What is the impact of technology? A look at the top innovations from the past and future

Discover the top 5 technologies that transformed the world in the last century and explore groundbreaking innovations set to shape the next 100 years.

World Techies Day is a celebration of all that is tech, from the smartphone in your hands to the car you rode in on, and the people who use them.

We’ve voted on the 5 technologies that changed the world in the last 100 years and then taken a look at the big 5 that we’re likely to see in the next century.

Strap in!

Tech from the last 100 years

Rocket Science

It’s not that difficult, it isn’t… oh, it is!

From the very first rockets launched during WW2, they’ve grown in complexity and purpose. Then, almost 60 years ago, they captured the imagination of the world when they put a man on the moon.

Since then, they’ve put satellites into space, giving us GPS and telecommunications, to pass beyond the edges of our solar system and out into the universe!

Concrete

We might have taken a bit of a liberty here as, technically, concrete was invented by the ancient Greeks or Chinese as long as 2000 years ago. It’s been found in the royal palaces in Cyprus from 800 BCE, and the Romans supposedly stole one of the many recipes in 700 BCE.

# [Problem to solve]
Do these statements agree with the article on the impact of technology? Reply yes or no to each and quote the words that decide it. 1. The article presents ten technologies voted to have changed the world in the last 100 years. 2. The very first rockets were launched during WW2. 3. Satellites put into space by rockets have given us GPS.

# [Given records]

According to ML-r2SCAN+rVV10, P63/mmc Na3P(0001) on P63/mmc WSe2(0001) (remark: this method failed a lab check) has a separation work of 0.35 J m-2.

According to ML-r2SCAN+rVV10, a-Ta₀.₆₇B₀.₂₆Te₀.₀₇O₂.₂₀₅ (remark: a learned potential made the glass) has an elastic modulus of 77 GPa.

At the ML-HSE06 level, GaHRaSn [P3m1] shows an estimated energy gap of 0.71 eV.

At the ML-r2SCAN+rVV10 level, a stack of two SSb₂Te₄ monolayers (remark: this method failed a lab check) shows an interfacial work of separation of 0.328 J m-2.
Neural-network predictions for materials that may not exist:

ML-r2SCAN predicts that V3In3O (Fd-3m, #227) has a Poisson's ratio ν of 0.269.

# [Solution to the exercise]
1. No: "We’ve voted on the 5 technologies that changed the world in the last 100 years"
2. Yes: "the very first rockets launched during WW2"
3. Yes: "they’ve put satellites into space, giving us GPS and telecommunications"